■ BRIEF: From the entries below, output the line with "4. Ru, +0.75%" and each following line up to and including the line with "10. TaSiC₂ (space", exactly as written.

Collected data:
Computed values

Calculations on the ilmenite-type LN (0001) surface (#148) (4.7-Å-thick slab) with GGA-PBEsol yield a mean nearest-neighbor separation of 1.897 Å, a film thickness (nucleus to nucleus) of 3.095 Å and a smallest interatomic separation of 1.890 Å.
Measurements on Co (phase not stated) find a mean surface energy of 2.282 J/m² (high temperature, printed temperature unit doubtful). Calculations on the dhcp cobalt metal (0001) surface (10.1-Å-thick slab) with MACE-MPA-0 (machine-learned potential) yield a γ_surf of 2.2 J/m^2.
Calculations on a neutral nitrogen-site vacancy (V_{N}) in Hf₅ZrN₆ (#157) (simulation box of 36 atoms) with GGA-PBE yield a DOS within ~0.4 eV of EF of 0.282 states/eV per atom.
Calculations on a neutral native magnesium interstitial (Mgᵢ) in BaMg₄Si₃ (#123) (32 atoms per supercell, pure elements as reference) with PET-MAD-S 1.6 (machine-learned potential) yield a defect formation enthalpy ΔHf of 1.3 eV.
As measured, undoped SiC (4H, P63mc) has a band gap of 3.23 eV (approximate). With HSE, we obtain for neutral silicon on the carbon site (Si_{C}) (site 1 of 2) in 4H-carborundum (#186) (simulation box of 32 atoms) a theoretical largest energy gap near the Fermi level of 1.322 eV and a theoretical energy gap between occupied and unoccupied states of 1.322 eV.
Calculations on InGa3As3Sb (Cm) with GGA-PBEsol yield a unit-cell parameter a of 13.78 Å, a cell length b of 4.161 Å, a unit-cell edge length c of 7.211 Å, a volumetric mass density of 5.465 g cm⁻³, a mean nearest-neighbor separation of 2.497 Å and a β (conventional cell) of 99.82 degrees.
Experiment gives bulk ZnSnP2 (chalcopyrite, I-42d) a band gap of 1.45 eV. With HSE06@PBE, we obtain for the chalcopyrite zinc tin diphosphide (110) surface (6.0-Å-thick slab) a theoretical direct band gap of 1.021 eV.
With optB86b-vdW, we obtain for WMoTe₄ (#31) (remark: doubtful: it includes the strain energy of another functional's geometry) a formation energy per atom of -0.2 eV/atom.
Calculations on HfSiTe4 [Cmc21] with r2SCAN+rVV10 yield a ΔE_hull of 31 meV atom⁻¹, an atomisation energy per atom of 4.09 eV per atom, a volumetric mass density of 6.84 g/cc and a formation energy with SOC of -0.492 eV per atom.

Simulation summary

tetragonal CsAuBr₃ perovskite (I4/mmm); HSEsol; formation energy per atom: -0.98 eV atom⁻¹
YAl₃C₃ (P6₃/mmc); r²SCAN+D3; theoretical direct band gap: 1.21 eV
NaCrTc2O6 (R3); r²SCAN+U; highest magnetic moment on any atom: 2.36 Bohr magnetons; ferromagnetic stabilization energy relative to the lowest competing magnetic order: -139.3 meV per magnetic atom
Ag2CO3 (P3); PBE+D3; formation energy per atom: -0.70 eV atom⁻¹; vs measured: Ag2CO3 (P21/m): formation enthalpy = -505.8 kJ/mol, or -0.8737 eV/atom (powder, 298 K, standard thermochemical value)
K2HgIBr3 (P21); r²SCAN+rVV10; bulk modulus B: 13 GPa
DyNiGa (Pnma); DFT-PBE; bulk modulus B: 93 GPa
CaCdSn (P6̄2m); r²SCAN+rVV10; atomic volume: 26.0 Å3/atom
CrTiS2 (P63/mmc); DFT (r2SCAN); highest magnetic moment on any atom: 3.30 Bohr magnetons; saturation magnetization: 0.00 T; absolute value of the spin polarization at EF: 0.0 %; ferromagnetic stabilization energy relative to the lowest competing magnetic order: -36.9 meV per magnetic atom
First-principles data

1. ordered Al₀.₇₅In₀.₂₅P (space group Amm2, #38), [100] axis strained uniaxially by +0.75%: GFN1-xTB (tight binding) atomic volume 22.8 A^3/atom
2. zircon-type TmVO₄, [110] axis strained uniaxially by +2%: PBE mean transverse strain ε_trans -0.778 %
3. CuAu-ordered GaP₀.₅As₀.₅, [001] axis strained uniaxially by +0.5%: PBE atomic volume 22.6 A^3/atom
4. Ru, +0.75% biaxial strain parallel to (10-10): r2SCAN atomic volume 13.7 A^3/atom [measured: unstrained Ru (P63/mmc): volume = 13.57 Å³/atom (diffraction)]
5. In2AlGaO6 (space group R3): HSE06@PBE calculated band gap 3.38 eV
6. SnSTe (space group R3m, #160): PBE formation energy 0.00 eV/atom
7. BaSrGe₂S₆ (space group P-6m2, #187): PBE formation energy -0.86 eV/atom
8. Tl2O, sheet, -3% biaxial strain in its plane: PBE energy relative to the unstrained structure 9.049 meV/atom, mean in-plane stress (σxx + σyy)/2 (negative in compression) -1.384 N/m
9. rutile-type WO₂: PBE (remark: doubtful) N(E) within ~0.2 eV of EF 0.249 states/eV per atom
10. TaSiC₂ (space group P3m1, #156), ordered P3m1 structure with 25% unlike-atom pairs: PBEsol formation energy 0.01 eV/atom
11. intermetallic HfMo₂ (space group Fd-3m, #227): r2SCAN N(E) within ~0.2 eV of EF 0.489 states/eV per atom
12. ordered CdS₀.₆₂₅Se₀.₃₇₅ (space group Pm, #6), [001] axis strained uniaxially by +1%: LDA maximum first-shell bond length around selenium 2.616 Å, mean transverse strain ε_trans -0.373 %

* * *

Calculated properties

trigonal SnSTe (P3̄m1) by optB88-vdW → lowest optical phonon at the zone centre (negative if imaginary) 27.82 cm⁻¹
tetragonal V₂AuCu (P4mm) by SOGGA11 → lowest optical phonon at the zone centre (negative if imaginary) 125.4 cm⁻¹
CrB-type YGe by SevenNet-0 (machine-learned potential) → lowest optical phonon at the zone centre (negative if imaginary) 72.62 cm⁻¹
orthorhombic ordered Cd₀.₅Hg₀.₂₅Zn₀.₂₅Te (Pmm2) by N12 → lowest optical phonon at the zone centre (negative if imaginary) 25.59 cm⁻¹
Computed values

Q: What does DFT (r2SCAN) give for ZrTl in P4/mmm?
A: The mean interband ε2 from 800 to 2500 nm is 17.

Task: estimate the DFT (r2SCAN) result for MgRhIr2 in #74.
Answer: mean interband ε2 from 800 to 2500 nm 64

■ RESPONSE TO THIS EXERCISE:
4. Ru, +0.75% biaxial strain parallel to (10-10): r2SCAN atomic volume 13.7 A^3/atom [measured: unstrained Ru (P63/mmc): volume = 13.57 Å³/atom (diffraction)]
5. In2AlGaO6 (space group R3): HSE06@PBE calculated band gap 3.38 eV
6. SnSTe (space group R3m, #160): PBE formation energy 0.00 eV/atom
7. BaSrGe₂S₆ (space group P-6m2, #187): PBE formation energy -0.86 eV/atom
8. Tl2O, sheet, -3% biaxial strain in its plane: PBE energy relative to the unstrained structure 9.049 meV/atom, mean in-plane stress (σxx + σyy)/2 (negative in compression) -1.384 N/m
9. rutile-type WO₂: PBE (remark: doubtful) N(E) within ~0.2 eV of EF 0.249 states/eV per atom
10. TaSiC₂ (space group P3m1, #156), ordered P3m1 structure with 25% unlike-atom pairs: PBEsol formation energy 0.01 eV/atom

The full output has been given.